Next week, Samsung (NASDAQOTH: SSNLF) will launch its mobile payments feature in the U.S. If there was ever a time when Samsung needed something new to help the company, it's now.
According to Gartner, Samsung's smartphone unit sales fell 5.3% during the second quarter, and revenue fell 8.4% year-over-year. That marks the seventh consecutive quarterly drop in revenue for Samsung, and it comes at a time when its primary mobile competitor, Apple (NASDAQ:AAPL), increased iPhone sales by 36%.
Samsung is hoping that Pay will help differentiate its smartphones from other Android devices, and at the same time show consumers that it has similar high-end features that iPhones feature. But launching a successful mobile-payments platform in the U.S. is easier said than done -- just ask Apple.
Samsung Pay vs. Apple Pay
Trying to make it big in the mobile payments segment is a worthwhile effort. By 2020, more than $130 billion will be spent worldwide using near-field-communication (NFC) payments, but getting there won't be easy.

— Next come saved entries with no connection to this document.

Crystal	Space group	Case	Theory	Remark	Result
trigonal O6 Sn2 Zr1	No. 162	hydrogen in an interstitial position	an ML model of the study of a defect (r²SCAN, against HSE06's band edges)	further charges may be stable	defect's formation energy in mid-gap, under the growth that favours it -0.08 eV
rhombohedral Al1 As1 Ga1 P1	No. 160	magnesium on the aluminum site	an ML model of the study of a defect (r²SCAN, against HSE06's band edges)	further charges may be stable	defect's formation energy in mid-gap, under the growth that favours it 0.51 eV
rhombohedral aluminum monosulfide (AlS)	No. 160	hydrogen in an interstitial position	an ML model of the study of a defect (r²SCAN+rVV10, against HSE06's band edges)	further charges may be stable	defect's formation energy in mid-gap, under the growth that favours it 1.53 eV
MgZn2Se3	Cc	interstitial Au, in the growth that favours it most	ML-r²SCAN with HSE06 band edges	further charges may be stable	formation energy with Fermi level in mid gap 1.74 eV
BiMo2O7(O3)	P21/m	interstitial H, in the growth that favours it most	ML-r²SCAN with HSE06 band edges	further charges may be stable	formation energy with Fermi level in mid gap 0.05 eV
monoclinic Al2 Ga1 N3	No. 8	nitrogen monovacancy, in the growth regime where the defect forms most readily	ML-r²SCAN with HSE06 band edges	further charges may be stable	formation energy with Fermi level in mid gap 2.03 eV
monoclinic Ba2 Ir1 O6 Pb1	No. 12	lithium on the lead site, in the growth regime where the defect forms most readily	ML-r²SCAN with HSE06 band edges	further charges may be stable	formation energy with Fermi level in mid gap 0.43 eV
trigonal Al1 P1 Si1	No. 156	ruthenium on the phosphorus site, in the growth regime where the defect forms most readily	ML-r²SCAN with HSE06 band edges	further charges may be stable	formation energy with Fermi level in mid gap 2.94 eV
orthorhombic Al2 Ba3 F12	No. 58	antimony on the fluorine site, in the growth regime where the defect forms most readily	ML-r²SCAN with HSE06 band edges	further charges may be stable	formation energy with Fermi level in mid gap 3.22 eV
low-temperature Ru2Ge3	-	nickel on the germanium site, in the growth regime where the defect forms most readily	ML-r²SCAN with HSE06 band edges	further charges may be stable	formation energy with Fermi level in mid gap 1.30 eV
rhombohedral Er1 N2 Sc1	No. 166	scandium monovacancy	an ML model of the study of a defect (r²SCAN, against HSE06's band edges)	further charges may be stable	defect's formation energy in mid-gap, under the growth that favours it 6.21 eV
monoclinic Ca1 O10 S3	No. 14	vanadium on the calcium site	an ML model of the study of a defect (r²SCAN+rVV10, against HSE06's band edges)	further charges may be stable	defect's formation energy in mid-gap, under the growth that favours it 0.97 eV
mazorite (barium phosphate)	-	arsenic on the oxygen site, in the growth regime where the defect forms most readily	ML-r²SCAN with HSE06 band edges	further charges may be stable	formation energy with Fermi level in mid gap 3.34 eV
orthorhombic Ca1 S4 Sc2	No. 62	interstitial sulfur, in the growth regime where the defect forms most readily	ML-r²SCAN with HSE06 band edges	further charges may be stable	formation energy with Fermi level in mid gap 1.40 eV
orthorhombic silicon diselenide (SiSe2)	No. 72	bromine on the selenium site, in the growth regime where the defect forms most readily	ML-r²SCAN+rVV10 with HSE06 band edges	further charges may be stable	formation energy with Fermi level in mid gap 1.45 eV
hexagonal Ca3 Ga1 Na3 P4	No. 186	magnesium on the sodium site	an ML model of the study of a defect (r²SCAN, against HSE06's band edges)	further charges may be stable	defect's formation energy in mid-gap, under the growth that favours it 0.62 eV
monoclinic C12H16N2	No. 14	interstitial hydrogen, in the growth regime where the defect forms most readily	ML-r²SCAN+rVV10 with HSE06 band edges	further charges may be stable	formation energy with Fermi level in mid gap 1.55 eV
tetragonal Hf1 O8 Zr3	No. 121	iodine on the oxygen site, in the growth regime where the defect forms most readily	ML-r²SCAN with HSE06 band edges	further charges may be stable	formation energy with Fermi level in mid gap 2.99 eV
orthorhombic Ba2 Mg1 Sb2	No. 72	antimony monovacancy, in the growth regime where the defect forms most readily	ML-r²SCAN+rVV10 with HSE06 band edges	further charges may be stable	formation energy with Fermi level in mid gap 0.97 eV
BaHfF6	R-3	Ta on Hf's site, in the growth that favours it most	ML-r²SCAN with HSE06 band edges	further charges may be stable	formation energy with Fermi level in mid gap -1.18 eV
B2AsP	I-42d	As on P's site, in the growth that favours it most	ML-r²SCAN+rVV10 with HSE06 band edges	further charges may be stable	formation energy with Fermi level in mid gap 0.33 eV
orthorhombic K1 O8 Sc3	No. 63	interstitial potassium, in the growth regime where the defect forms most readily	ML-r²SCAN with HSE06 band edges	further charges may be stable	formation energy with Fermi level in mid gap 2.48 eV
orthorhombic As4 Ba2 Sr1	No. 43	nickel in an interstitial position, in the growth regime where the defect forms most readily	ML-r²SCAN+rVV10 with HSE06 band edges	further charges may be stable	formation energy with Fermi level in mid gap 1.36 eV
tetragonal O9 Sr1 V4	No. 85	oxygen monovacancy, in the growth regime where the defect forms most readily	ML-r²SCAN with HSE06 band edges	further charges may be stable	formation energy with Fermi level in mid gap 1.67 eV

Apple Pay launched last year at 200,000 locations across the U.S. and has since spiked to more than one million locations. Apple's system used NFC to transfer a secure token between an iPhone and the payment terminal, and it authenticated using Touch ID on the smartphone. The feature also works on Apple's new Watch. But despite the increased rollout, research from Trustev found that 79% of those with access to Apple Pay -- specifically iPhone 6 and 6 Plus users -- have never used the feature.
Samsung Pay similarly works with NFC but can also be used at payment terminals that only have magnetic credit card processing. That could potentially be a big advantage for Samsung, as its service will be compatible with about 90% of current U.S. payment terminals without the need to upgrade to NFC.

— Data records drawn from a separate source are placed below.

Output of a DFT surrogate for real and hypothetical materials

interface of SrZr0.75Ti0.25O3 with Ba0.5Pb0.5SnO3, coherently strained to (001)-oriented PrScO3 by an ML model of a dielectric-dependent hybrid with spin–orbit coupling (remark: this method failed a lab check) => hole barrier from the first layer into the second -0.30 eV
β-Al1.5In0.5O3/β-AlIn0.5Ga0.5O3 on β-AlIn0.25Ga0.75O3(001) by an ML model of a dielectric-dependent hybrid with spin–orbit coupling (remark: this method failed a lab check) => hole barrier from the first layer into the second -0.30 eV
interface of lead metagermanate with CaSn0.5Ge0.5O3, coherently strained to (001)-oriented K0.5Ag0.5Ta0.75Sb0.25O3 by an ML model of a dielectric-dependent hybrid with spin–orbit coupling (remark: this method failed a lab check) => hole barrier from the first layer into the second 1.31 eV
interface of potassium niobate with Ba0.5Pb0.5HfO3, coherently strained to (001)-oriented BaTiO3 by an ML model of a dielectric-dependent hybrid with spin–orbit coupling (remark: this method failed a lab check) => hole barrier from the first layer into the second -0.52 eV
interface of β-(Al0.625Ga0.375)2O3 with β-(In0.25Ga0.75)2O3, coherently strained to (−201)-oriented β-Ga2O3 by an ML model of a dielectric-dependent hybrid with spin–orbit coupling (remark: this method failed a lab check) => hole barrier from the first layer into the second -0.58 eV
interface of β-Al0.5In0.25Ga1.25O3 with β-(Al0.75Ga0.25)2O3, coherently strained to (−201)-oriented β-Ga2O3 by an ML model of a dielectric-dependent hybrid with spin–orbit coupling (remark: this method failed a lab check) => hole barrier from the first layer into the second 0.52 eV
interface of β-AlIn0.25Ga0.75O3 with β-Al1.5In0.25Ga0.25O3, coherently strained to (−201)-oriented β-Al0.75Ga1.25O3 by an ML model of a dielectric-dependent hybrid with spin–orbit coupling (remark: this method failed a lab check) => hole barrier from the first layer into the second 0.14 eV
interface of β-Al1.25In0.5Ga0.25O3 with β-AlIn0.25Ga0.75O3, coherently strained to (010)-oriented β-Ga2O3 by an ML model of a dielectric-dependent hybrid with spin–orbit coupling (remark: this method failed a lab check) => hole barrier from the first layer into the second -0.07 eV
interface of Sr0.5Pb0.5Hf0.75Ge0.25O3 with SrZr0.25Sn0.75O3, coherently strained to (001)-oriented LaScO3 by an ML model of a dielectric-dependent hybrid with spin–orbit coupling (remark: this method failed a lab check) => hole barrier from the first layer into the second 1.29 eV
interface of potassium niobate with lead metastannate, coherently strained to (001)-oriented KTa0.5Sb0.5O3 by an ML model of a dielectric-dependent hybrid with spin–orbit coupling (remark: this method failed a lab check) => hole barrier from the first layer into the second -0.39 eV
KNbO3/SrHfO3 on K0.5Ag0.5NbO3(001) by an ML model of a dielectric-dependent hybrid with spin–orbit coupling (remark: this method failed a lab check) => hole barrier from the first layer into the second 0.38 eV
PbSnO3/Ba0.5Pb0.5TiO3 on Ba0.5Ca0.5HfO3(001) by an ML model of a dielectric-dependent hybrid with spin–orbit coupling (remark: this method failed a lab check) => hole barrier from the first layer into the second -0.23 eV
SrZr0.75Sn0.25O3/KTa0.5Nb0.5O3 on La0.5Bi0.5InO3(001) by an ML model of a dielectric-dependent hybrid with spin–orbit coupling (remark: this method failed a lab check) => hole barrier from the first layer into the second -0.63 eV
interface of NaNb0.75Sb0.25O3 with potassium niobate, coherently strained to (001)-oriented SrTiO3 by an ML model of a dielectric-dependent hybrid with spin–orbit coupling (remark: this method failed a lab check) => hole barrier from the first layer into the second -0.29 eV
interface of K0.5Ag0.5NbO3 with KTa0.75Nb0.25O3, coherently strained to (001)-oriented SrTiO3 by an ML model of a dielectric-dependent hybrid with spin–orbit coupling (remark: this method failed a lab check) => hole barrier from the first layer into the second 0.66 eV
interface of KNb0.25Sb0.75O3 with YGa0.25Lu0.75O3, coherently strained to (001)-oriented BaHf0.25Ge0.75O3 by an ML model of a dielectric-dependent hybrid with spin–orbit coupling (remark: this method failed a lab check) => hole barrier from the first layer into the second -0.95 eV
interface of K0.5Ag0.5TaO3 with CaHf0.5Sn0.5O3, coherently strained to (001)-oriented Sr0.5Ca0.5HfO3 by an ML model of a dielectric-dependent hybrid with spin–orbit coupling (remark: this method failed a lab check) => hole barrier from the first layer into the second 0.83 eV
interface of β-Al0.5In0.5GaO3 with β-(Al0.125Ga0.875)2O3, coherently strained to (010)-oriented β-Al0.25In0.25Ga1.5O3 by an ML model of a dielectric-dependent hybrid with spin–orbit coupling (remark: this method failed a lab check) => hole barrier from the first layer into the second 0.15 eV
interface of silver niobate with LaAl0.25Sc0.75O3, coherently strained to (001)-oriented Sr0.5Ca0.5ZrO3 by an ML model of a dielectric-dependent hybrid with spin–orbit coupling (remark: this method failed a lab check) => hole barrier from the first layer into the second 0.84 eV
interface of β-Al0.25In0.5Ga1.25O3 with β-Al0.75In0.5Ga0.75O3, coherently strained to (001)-oriented β-Al0.5Ga1.5O3 by an ML model of a dielectric-dependent hybrid with spin–orbit coupling (remark: this method failed a lab check) => hole barrier from the first layer into the second 0.08 eV
interface of β-Al0.25In0.25Ga1.5O3 with β-(Al0.625Ga0.375)2O3, coherently strained to (010)-oriented β-Al0.5Ga1.5O3 by an ML model of a dielectric-dependent hybrid with spin–orbit coupling (remark: this method failed a lab check) => hole barrier from the first layer into the second 0.10 eV
interface of lead titanate with lead hafnate, coherently strained to (001)-oriented PbHfO3 by an ML model of a dielectric-dependent hybrid with spin–orbit coupling (remark: this method failed a lab check) => hole barrier from the first layer into the second 0.20 eV
interface of β-AlIn0.5Ga0.5O3 with β-(Al0.375Ga0.625)2O3, coherently strained to (010)-oriented β-Al0.5Ga1.5O3 by an ML model of a dielectric-dependent hybrid with spin–orbit coupling (remark: this method failed a lab check) => hole barrier from the first layer into the second -0.03 eV
interface of calcium hafnate with strontium stannate, coherently strained to (001)-oriented Sr0.5Pb0.5TiO3 by an ML model of a dielectric-dependent hybrid with spin–orbit coupling (remark: this method failed a lab check) => hole barrier from the first layer into the second 0.42 eV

Samsung Pay has only been available in South Korea prior to its U.S. launch, but the company said in a blog post that it has processed more than 1.5 million transactions worth $30 million in its first month. Samsung says that of the users who have tried it, about 10% use it everyday.

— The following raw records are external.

junction between Ge0.40625Si0.59375 and Ge0.28125Si0.71875, coherently strained to (110)-oriented Si by ML-HSE06 + SOC (remark: this method failed a lab check) -> conduction band offset (Si0.71875Ge0.28125 relative to Si0.59375Ge0.40625) 0.0 eV
junction between In0.875Ga0.125As0.75Sb0.25 and In0.0625Al0.9375As0.3125Sb0.6875, coherently strained to (001)-oriented GaSb by ML-HSE06 + SOC (remark: this method failed a lab check) -> conduction band offset (In0.0625Al0.9375As0.3125Sb0.6875 relative to In0.875Ga0.125As0.75Sb0.25) 1.2 eV
junction between GaAs and Ga0.875Al0.125As, coherently strained to (110)-oriented InP by ML-HSE06 + SOC (remark: this method failed a lab check) -> conduction band offset (Al0.125Ga0.875As relative to GaAs) 0.1 eV
junction between HgTe and Ga0.9375In0.0625Sb, coherently strained to (001)-oriented InP by ML-HSE06 + SOC (remark: this method failed a lab check) -> conduction band offset (In0.0625Ga0.9375Sb relative to HgTe) 0.8 eV
junction between Ga0.875Al0.125P and Ga0.4375Al0.5625Sb, coherently strained to (001)-oriented In0.125Al0.875Sb by ML-HSE06 + SOC (remark: this method failed a lab check) -> conduction band offset (Al0.5625Ga0.4375Sb relative to Al0.125Ga0.875P) 1.1 eV
junction between Ga0.625In0.375As and In0.4375Ga0.5625As0.9375P0.0625, coherently strained to (001)-oriented InP by ML-HSE06 + SOC (remark: this method failed a lab check) -> conduction band offset (In0.4375Ga0.5625As0.9375P0.0625 relative to In0.375Ga0.625As) 0.0 eV
junction between Ga0.3125In0.6875P and AlSb0.125P0.875, coherently strained to (001)-oriented AlAs0.875Sb0.125 by ML-HSE06 + SOC (remark: this method failed a lab check) -> conduction band offset (AlP0.875Sb0.125 relative to In0.6875Ga0.3125P) -0.2 eV
junction between AlP0.875As0.125 and GaAs, coherently strained to (001)-oriented Al0.25Ga0.75P by ML-HSE06 + SOC (remark: this method failed a lab check) -> conduction band offset (GaAs relative to AlAs0.125P0.875) 0.5 eV
junction between Ga0.6875In0.3125As and Al0.0625In0.9375As, coherently strained to (001)-oriented InP by ML-HSE06 + SOC (remark: this method failed a lab check) -> conduction band offset (In0.9375Al0.0625As relative to In0.3125Ga0.6875As) -0.1 eV
junction between Al0.3125Ga0.6875As0.5P0.5 and AlAs, coherently strained to (110)-oriented GaAs by ML-HSE06 + SOC (remark: this method failed a lab check) -> conduction band offset (AlAs relative to Al0.3125Ga0.6875As0.5P0.5) -0.2 eV
junction between InAs and Cd0.8125Mg0.1875S0.9375Se0.0625, coherently strained to (110)-oriented InAs by ML-HSE06 + SOC (remark: this method failed a lab check) -> conduction band offset (Cd0.8125Mg0.1875S0.9375Se0.0625 relative to InAs) 0.4 eV
junction between Si0.28125Ge0.65625Sn0.0625 and Ge0.90625Si0.09375, coherently strained to (001)-oriented Ge by ML-HSE06 + SOC (remark: this method failed a lab check) -> conduction band offset (Si0.09375Ge0.90625 relative to Si0.28125Ge0.65625Sn0.0625) 0.0 eV
junction between In0.125Ga0.875As0.9375P0.0625 and In0.3125Al0.6875As0.25P0.75, coherently strained to (110)-oriented Ge by ML-HSE06 + SOC (remark: this method failed a lab check) -> conduction band offset (In0.3125Al0.6875As0.25P0.75 relative to In0.125Ga0.875As0.9375P0.0625) 0.2 eV
junction between GaP0.125As0.875 and Ge, coherently strained to (001)-oriented Si0.75Sn0.25 by ML-HSE06 + SOC (remark: this method failed a lab check) -> conduction band offset (Ge relative to GaAs0.875P0.125) -0.1 eV
junction between ZnSe and In0.3125Al0.4375Ga0.25As0.3125P0.6875, coherently strained to (001)-oriented GaP by ML-HSE06 + SOC (remark: this method failed a lab check) -> conduction band offset (In0.3125Al0.4375Ga0.25As0.3125P0.6875 relative to ZnSe) -0.2 eV
Si0.90625Ge0.03125Sn0.0625/AlAs0.3125P0.5625Sb0.125 on InP(110) by ML-HSE06 + SOC (remark: this method failed a lab check) -> conduction band offset (AlAs0.3125P0.5625Sb0.125 relative to Si0.90625Ge0.03125Sn0.0625) 0.4 eV
In0.1875Al0.25Ga0.5625As/Al0.0625Ga0.9375As on GaAs(001) by ML-HSE06 + SOC (remark: this method failed a lab check) -> conduction band offset (Al0.0625Ga0.9375As relative to In0.1875Al0.25Ga0.5625As) 0.0 eV
junction between In0.125Ga0.875P0.9375Sb0.0625 and Ge, coherently strained to (001)-oriented Si by ML-HSE06 + SOC (remark: this method failed a lab check) -> conduction band offset (Ge relative to In0.125Ga0.875P0.9375Sb0.0625) -0.1 eV
junction between Al0.75Ga0.25As0.9375Sb0.0625 and Al0.5625In0.4375As, coherently strained to (001)-oriented GaP by ML-HSE06 + SOC (remark: this method failed a lab check) -> conduction band offset (In0.4375Al0.5625As relative to Al0.75Ga0.25As0.9375Sb0.0625) 0.0 eV
AlAs0.25Sb0.75/AlAs0.625Sb0.375 on GaAs(001) by ML-HSE06 + SOC (remark: this method failed a lab check) -> conduction band offset (AlAs0.625Sb0.375 relative to AlAs0.25Sb0.75) 0.1 eV
junction between Al0.875In0.125N and Zn0.8125Cd0.1875O, coherently strained to (0001)-oriented In0.0625Ga0.9375N by ML-HSE06 + SOC (remark: this method failed a lab check) -> conduction band offset (Cd0.1875Zn0.8125O relative to In0.125Al0.875N) -1.4 eV
In0.5625Ga0.4375P/InP on In0.5Al0.5As(001) by ML-HSE06 + SOC (remark: this method failed a lab check) -> conduction band offset (InP relative to In0.5625Ga0.4375P) -0.2 eV
junction between Ga0.625In0.375P and GaAs, coherently strained to (001)-oriented AlAs0.8125Sb0.1875 by ML-HSE06 + SOC (remark: this method failed a lab check) -> conduction band offset (GaAs relative to In0.375Ga0.625P) -0.3 eV
junction between GaP and Al0.5625Ga0.4375P0.8125Sb0.1875, coherently strained to (110)-oriented GaAs by ML-HSE06 + SOC (remark: this method failed a lab check) -> conduction band offset (Al0.5625Ga0.4375P0.8125Sb0.1875 relative to GaP) 0.0 eV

Injong Rhee, executive vice president of Samsung Electronics and head of Samsung Pay said, "Although the details on Samsung Pay usage are constantly being updated, the response we've received so far has been beyond our expectations."
This isn't going to be easy
There are several hurdles in the way for Samsung Pay's U.S. launch. First, the U.S. hasn't exactly been the most forward-thinking when it comes to payment technology. We're only now just getting credit cards with the chip-and-pin system and updating terminals for next month's deadline. Many parts of the world have had this technology for years.
Second, Samsung Pay's initial success comes on its home turf of South Korea, and it will be far harder to replicate that same success in the U.S. Between January and April of this year, Apple held 41% of the smartphone market, and Samsung came in second with about 29%. If Apple is still having a hard time getting users to make purchases with Apple Pay after launching the service a year ago -- and having a dominant smartphone position -- then it will be even harder for Samsung Pay.
That's not to say Samsung Pay is doomed in the U.S. But if investors are looking to Samsung Pay to help turn around smartphone sales in any measurable way, they will likely be very disappointed.